__Document segment__:
..........

Researching the Medieval Period – Guest Post by Elizabeth Chadwick, Author of “The Scarlet Lion”

Sourcebooks has been kind enough to sponsor a giveaway for two lucky readers in the US and Canada.  See below for details.  I know you all want a copy of this book, since it has my blurb on it!

Many thanks to Devourer of Books for inviting me to the blog to talk about how I conduct my historical research!

I strongly believe an author needs more than just reference works to write absorbing historical fiction.   If a story is to leap off the page, then the research should enter the world of 3D.  My own method of research involves a five strand approach, these strands being woven together into a detailed and (I hope!) seamless braid.  The below is how I went about researching The Scarlet Lion and it’s the blueprint for all my novels.

1. I use Primary sources.  I read original charters, documents and chronicles to gain a feel for the period and the mindset of the period.  These documents provide a social and political framework of the world in which my characters dwelt.

2. Secondary sources.  I read numerous books on all sorts of subjects concerned with the period, generally from academic and university presses or specialist publications.  I also use online study, but I am careful about the websites I use, as there is a lot of poor information out there as well as the useful material – this especially applies to genealogy sites.

3. Location Research.  I visit locations mentioned in the novels where possible.  So for example for The Scarlet Lion, I travelled extensively in South Wales, the Welsh Borders, Wiltshire and Berkshire and walked the Marshal’s home turf. I didn’t get to France this time around, but I have been there in previous years for research purposes.  I like to get a feel for the places where my characters  lived, even if the ground is sometimes very different now.  I take numerous photographs, buy the guidebooks and make detailed notes.

..........

__Task prompt__: According to the guest post on researching the medieval period, how many strands make up the author's method of research?

..........

Relaxed structures: P-421c Pd4Se(100) on P63/mmc Hf(0001)

3 cells of Pd4Se(100) on 10 of Hf(0001), with [001] along [1-100]; the film is strained by +0.9% and −2.9% in the plane and +1.4% along its normal. The learned potential PET-MAD placed the film on the substrate, for up to three pairs of terminations. DFT then relaxed up to 6 Å on each side of the interface, with the rest of the substrate held and the rest of the film rigid, and the same atoms of each slab alone.

The interface (50 Hf, 60 Pd and 15 Se atoms), relaxed in r2SCAN+rVV10:
125
Lattice="0 5.5126 0 -15.9136 0 0 0 0 38.4" pbc="T T F"
Hf -14.326 0.919 7.008
Hf -11.143 0.919 7.008
Hf -7.96 0.919 7.008
Hf -4.778 0.919 7.008
Hf -1.595 0.919 7.008
Hf -12.734 3.675 7.008
Hf -9.552 3.675 7.008
Hf -6.369 3.675 7.008
Hf -3.186 3.675 7.008
Hf -0.004 3.675 7.008
Hf -12.732 1.836 9.429
Hf -9.549 1.836 9.429
Hf -6.366 1.836 9.429
Hf -3.183 1.836 9.429
Hf -0.001 1.836 9.429
Hf -14.323 4.593 9.429
Hf -11.14 4.593 9.429
Hf -7.957 4.593 9.429
Hf -4.775 4.593 9.429
Hf -1.592 4.593 9.429
Hf -14.322 0.919 11.992
Hf -11.139 0.919 11.992
Hf -7.957 0.919 11.992
Hf -4.774 0.919 11.992
Hf -1.591 0.919 11.992
Hf -12.731 3.675 11.992
Hf -9.548 3.675 11.992
Hf -6.365 3.675 11.992
Hf -3.183 3.675 11.992
Hf 0 3.675 11.992
Hf -12.758 1.83 14.499
Hf -6.294 1.773 14.504
Hf -3.222 1.766 14.545
Hf -0.031 1.839 14.544
Hf -9.589 1.95 14.522
Hf -14.335 4.609 14.535
Hf -8.032 4.572 14.463
Hf -1.553 4.593 14.498
Hf -4.774 4.656 14.496
Hf -11.093 4.641 14.575
Hf -8.033 0.948 16.83
Hf -6.408 3.626 16.794
Hf -3.246 3.615 16.869
Hf -12.69 3.684 16.941
Hf -14.314 0.941 16.998
Hf -11.164 1.013 16.983
Hf -15.909 3.673 17.02
Hf -1.568 0.901 17.052
Hf -9.517 3.731 17.171
Hf -4.933 0.863 17.422
Pd -7.22 5.043 18.89
Pd -12.612 5.435 18.924
Pd -7.445 2.3 19.005
Pd -4.967 3.494 19.027
Pd -2.19 4.58 19.003
Pd -2.947 1.811 19.097
Pd -15.519 5.299 19.128
Pd -9.73 0.674 19.159
Pd -0.374 2.374 19.249
Pd -13.628 2.488 19.154
Pd -11.015 3.076 19.21
Pd -5.189 0.813 20.127
Se -9.046 4.224 20.63
Se -14.105 4.372 20.927
Se -3.643 4.494 21.021
Pd -1.915 0.715 21.323
Pd -7.593 0.658 21.423
Pd -12.625 0.809 21.418
Pd -6.872 3.423 21.619
Pd -1.533 3.441 21.712
Pd -12.122 3.504 21.906
Pd -14.904 2.311 21.993
Pd -9.593 2.368 22.094
Pd -4.21 2.401 22.128
Pd -10.084 5.186 22.648
Pd -15.47 5.159 22.716
Pd -4.979 5.23 22.801
Se -6.327 1.688 23.32
Se -11.528 1.606 23.417
Se -0.938 1.64 23.381
Pd -13.007 5.217 24.043
Pd -7.687 5.197 24.046
Pd -2.406 5.207 23.99
Pd -13.545 2.459 24.576
Pd -8.24 2.459 24.576
Pd -2.936 2.459 24.576
Pd -10.895 3.51 24.802
Pd -5.59 3.51 24.802
Pd -0.286 3.51 24.802
Pd -15.666 0.757 25.346
Pd -10.362 0.757 25.346
Pd -5.057 0.757 25.346
Se -14.226 4.364 26.022
Se -8.922 4.364 26.022
Se -3.617 4.364 26.022
Pd -12.778 0.754 26.716
Pd -7.474 0.754 26.716
Pd -2.169 0.754 26.716
Pd -12.252 3.54 27.25
Pd -6.948 3.54 27.25
Pd -1.643 3.54 27.25
Pd -14.922 2.461 27.443
Pd -9.618 2.461 27.443
Pd -4.313 2.461 27.443
Pd -15.388 5.237 27.97
Pd -10.084 5.237 27.97
Pd -4.779 5.237 27.97
Se -11.616 1.637 28.701
Se -6.311 1.637 28.701
Se -1.006 1.637 28.701
Pd -12.946 5.256 29.501
Pd -7.641 5.256 29.501
Pd -2.337 5.256 29.501
Pd -13.536 2.538 29.908
Pd -8.231 2.538 29.908
Pd -2.927 2.538 29.908
Pd -10.842 3.505 30.109
Pd -5.538 3.505 30.109
Pd -0.233 3.505 30.109
Pd -15.532 0.735 30.51
Pd -10.228 0.735 30.51
Pd -4.923 0.735 30.51
Se -14.253 4.37 31.372
Se -8.949 4.37 31.372
Se -3.644 4.37 31.372

The strained slab of P-421c Pd4Se(100) alone (60 Pd and 15 Se atoms), relaxed in r2SCAN+rVV10:
75
Lattice="0 5.5126 0 -15.9136 0 0 0 0 25.92" pbc="T T F"
Pd -12.375 1.306 6.584
Pd -2.42 0.144 6.769
Pd -7.633 5.267 6.811
Se -14.311 0.044 7.212
Pd -8.112 2.369 7.384
Pd -5.678 3.531 7.538
Pd -2.755 2.671 7.596
Pd -11.034 3.348 7.749
Pd -5.271 0.921 7.783
Pd -13.77 3.261 7.754
Pd -0.148 1.604 7.892
Pd -0.371 4.321 7.974
Pd -10.304 0.719 8.065
Se -3.8 4.639 8.423
Se -8.971 4.307 8.537
Pd -13.021 0.692 9.222
Pd -7.488 0.68 9.404
Pd -2.187 0.664 9.435
Pd -7.034 3.491 9.919
Pd -4.329 2.423 10.026
Pd -12.396 3.584 10.048
Pd -9.616 2.427 10.146
Pd -1.763 3.48 10.083
Pd -14.939 2.581 10.154
Pd -15.398 5.245 10.462
Pd -4.826 5.155 10.604
Pd -10.131 5.146 10.663
Se -11.651 1.555 11.2
Se -6.264 1.593 11.306
Se -0.914 1.554 11.315
Pd -7.724 5.219 12.025
Pd -13.115 5.254 12.016
Pd -2.446 5.25 12.05
Pd -13.59 2.453 12.517
Pd -8.285 2.453 12.517
Pd -2.981 2.453 12.517
Pd -10.94 3.504 12.743
Pd -5.635 3.504 12.743
Pd -0.331 3.504 12.743
Pd -15.711 0.75 13.287
Pd -10.407 0.75 13.287
Pd -5.102 0.75 13.287
Se -14.271 4.357 13.963
Se -8.967 4.357 13.963
Se -3.662 4.357 13.963
Pd -12.823 0.747 14.657
Pd -7.518 0.747 14.657
Pd -2.214 0.747 14.657
Pd -12.297 3.533 15.191
Pd -6.993 3.533 15.191
Pd -1.688 3.533 15.191
Pd -14.967 2.454 15.383
Pd -9.662 2.454 15.383
Pd -4.358 2.454 15.383
Pd -15.433 5.231 15.911
Pd -10.129 5.231 15.911
Pd -4.824 5.231 15.911
Se -11.661 1.63 16.642
Se -6.356 1.63 16.642
Se -1.051 1.63 16.642
Pd -12.991 5.249 17.442
Pd -7.686 5.249 17.442
Pd -2.381 5.249 17.442
Pd -13.581 2.531 17.849
Pd -8.276 2.531 17.849
Pd -2.972 2.531 17.849
Pd -10.887 3.498 18.05
Pd -5.583 3.498 18.05
Pd -0.278 3.498 18.05
Pd -15.577 0.728 18.451
Pd -10.273 0.728 18.451
Pd -4.968 0.728 18.451
Se -14.298 4.363 19.313
Se -8.994 4.363 19.313
Se -3.689 4.363 19.313

The interface (50 Hf, 60 Pd and 15 Se atoms), relaxed in r2SCAN+rVV10:
125
Lattice="0 5.5126 0 -15.9136 0 0 0 0 38.4" pbc="T T F"
Hf -14.326 0.919 7.128
Hf -11.143 0.919 7.128
Hf -7.96 0.919 7.128
Hf -4.778 0.919 7.128
Hf -1.595 0.919 7.128
Hf -12.734 3.675 7.128
Hf -9.552 3.675 7.128
Hf -6.369 3.675 7.128
Hf -3.186 3.675 7.128
Hf -0.004 3.675 7.128
Hf -12.732 1.836 9.549
Hf -9.549 1.836 9.549
Hf -6.366 1.836 9.549
Hf -3.183 1.836 9.549
Hf -0.001 1.836 9.549
Hf -14.323 4.593 9.549
Hf -11.14 4.593 9.549
Hf -7.957 4.593 9.549
Hf -4.775 4.593 9.549
Hf -1.592 4.593 9.549
Hf -14.322 0.919 12.111
Hf -11.139 0.919 12.111
Hf -7.957 0.919 12.111
Hf -4.774 0.919 12.111
Hf -1.591 0.919 12.111
Hf -12.731 3.675 12.111
Hf -9.548 3.675 12.111
Hf -6.365 3.675 12.111
Hf -3.183 3.675 12.111
Hf 0 3.675 12.111
Hf -15.85 1.787 14.637
Hf -12.802 1.795 14.595
Hf -6.371 1.808 14.582
Hf -9.52 1.886 14.62
Hf -11.066 4.518 14.591
Hf -1.704 4.628 14.64
Hf -14.292 4.666 14.603
Hf -3.201 1.972 14.681
Hf -7.993 4.562 14.661
Hf -4.76 4.605 14.726
Hf -11.123 0.846 16.924
Hf -12.705 3.615 16.931
Hf -0.049 3.726 16.904
Hf -7.945 0.836 17.029
Hf -1.592 1.022 17.025
Hf -4.802 1.034 17.083
Hf -6.404 3.643 17.093
Hf -14.297 0.804 17.352
Hf -9.575 3.56 17.742
Hf -3.103 3.879 17.654
Se -14.508 3.109 18.994
Pd -9.505 0.585 19.087
Pd -11.938 2.236 19.121
Pd -11.995 5.002 19.087
Pd -0.621 5.216 19.138
Pd -3.224 0.787 19.213
Pd -7.288 2.184 19.247
Pd -5.851 5.236 19.209
Pd -1.065 2.484 19.26
Se -4.806 2.881 19.452
Pd -14.316 0.947 20.166
Se -9.76 2.819 20.352
Pd -2.897 4.041 20.652
Pd -8.074 4.475 20.748
Pd -13.68 4.001 21.028
Se -1.626 0.763 21.433
Se -12.187 0.701 21.547
Se -6.759 0.869 21.517
Pd -5.32 4.432 22.064
Pd -0.246 4.368 22.087
Pd -10.732 4.353 22.15
Pd -15.499 1.609 22.607
Pd -10.138 1.604 22.741
Pd -4.801 1.654 22.715
Pd -2.193 2.618 22.949
Pd -7.443 2.744 22.938
Pd -12.798 2.52 23.051
Pd -13.411 5.319 23.444
Pd -8.021 5.445 23.428
Pd -2.755 5.361 23.396
Se -14.85 3.468 24.108
Se -4.184 3.519 24.146
Se -9.452 3.532 24.17
Pd -10.933 5.409 24.803
Pd -5.628 5.409 24.803
Pd -0.324 5.409 24.803
Pd -11.463 2.649 25.348
Pd -6.159 2.649 25.348
Pd -0.854 2.649 25.348
Pd -14.118 1.598 25.573
Pd -8.813 1.598 25.573
Pd -3.509 1.598 25.573
Pd -13.585 4.351 26.117
Pd -8.28 4.351 26.117
Pd -2.976 4.351 26.117
Se -12.116 0.74 26.776
Se -6.812 0.74 26.776
Se -1.507 0.74 26.776
Pd -10.678 4.326 27.505
Pd -5.373 4.326 27.505
Pd -0.069 4.326 27.505
Pd -15.497 1.563 28.044
Pd -10.192 1.563 28.044
Pd -4.888 1.563 28.044
Pd -12.905 2.637 28.169
Pd -7.6 2.637 28.169
Pd -2.295 2.637 28.169
Pd -13.287 5.356 28.704
Pd -7.983 5.356 28.704
Pd -2.678 5.356 28.704
Se -14.866 3.517 29.603
Se -9.561 3.517 29.603
Se -4.257 3.517 29.603
Pd -10.974 5.372 30.261
Pd -5.67 5.372 30.261
Pd -0.365 5.372 30.261
Pd -11.548 2.477 30.515
Pd -6.243 2.477 30.515
Pd -0.938 2.477 30.515
Pd -14.057 1.507 30.692
Pd -8.752 1.507 30.692
Pd -3.448 1.507 30.692
Pd -13.389 4.434 31.244
Pd -8.085 4.434 31.244
Pd -2.78 4.434 31.244

The strained slab of P-421c Pd4Se(100) alone (60 Pd and 15 Se atoms), relaxed in r2SCAN+rVV10:
75
Lattice="0 5.5126 0 -15.9136 0 0 0 0 25.6" pbc="T T F"
Se -14.802 3.522 6.616
Se -9.497 3.522 6.616
Se -4.194 3.522 6.616
Pd -10.759 5.441 7.417
Pd -5.455 5.442 7.417
Pd -0.15 5.441 7.417
Pd -11.437 2.722 7.871
Pd -6.132 2.723 7.872
Pd -0.828 2.723 7.872
Pd -14.139 1.731 8.129
Pd -8.835 1.731 8.129
Pd -3.531 1.731 8.129
Pd -13.575 4.433 8.517
Pd -8.271 4.434 8.518
Pd -2.966 4.434 8.517
Se -12.164 0.793 9.214
Se -6.859 0.793 9.214
Se -1.554 0.793 9.214
Pd -10.683 4.399 9.988
Pd -5.377 4.399 9.988
Pd -0.072 4.399 9.988
Pd -15.492 1.611 10.535
Pd -10.187 1.611 10.534
Pd -4.883 1.611 10.535
Pd -12.818 2.693 10.683
Pd -7.513 2.694 10.683
Pd -2.208 2.694 10.683
Pd -13.346 5.44 11.223
Pd -8.042 5.44 11.224
Pd -2.737 5.44 11.223
Se -14.79 3.535 11.938
Se -9.485 3.535 11.938
Se -4.18 3.535 11.938
Pd -10.943 5.429 12.59
Pd -5.639 5.429 12.59
Pd -0.334 5.429 12.59
Pd -11.474 2.669 13.134
Pd -6.17 2.669 13.134
Pd -0.865 2.669 13.134
Pd -14.129 1.618 13.36
Pd -8.824 1.618 13.36
Pd -3.519 1.618 13.36
Pd -13.596 4.372 13.904
Pd -8.291 4.372 13.904
Pd -2.986 4.372 13.904
Se -12.127 0.761 14.563
Se -6.822 0.761 14.563
Se -1.518 0.761 14.563
Pd -10.688 4.346 15.292
Pd -5.384 4.346 15.292
Pd -0.079 4.346 15.292
Pd -15.508 1.583 15.831
Pd -10.203 1.583 15.831
Pd -4.899 1.583 15.831
Pd -12.915 2.658 15.955
Pd -7.611 2.658 15.955
Pd -2.306 2.658 15.955
Pd -13.298 5.377 16.491
Pd -7.994 5.377 16.491
Pd -2.689 5.377 16.491
Se -14.877 3.538 17.39
Se -9.572 3.538 17.39
Se -4.268 3.538 17.39
Pd -10.985 5.393 18.048
Pd -5.68 5.393 18.048
Pd -0.376 5.393 18.048
Pd -11.558 2.498 18.301
Pd -6.254 2.498 18.301
Pd -0.949 2.498 18.301
Pd -14.068 1.528 18.479
Pd -8.763 1.528 18.479
Pd -3.459 1.528 18.479
Pd -13.4 4.454 19.03
Pd -8.095 4.454 19.03
Pd -2.791 4.454 19.03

..........

__Task output__: Five strands.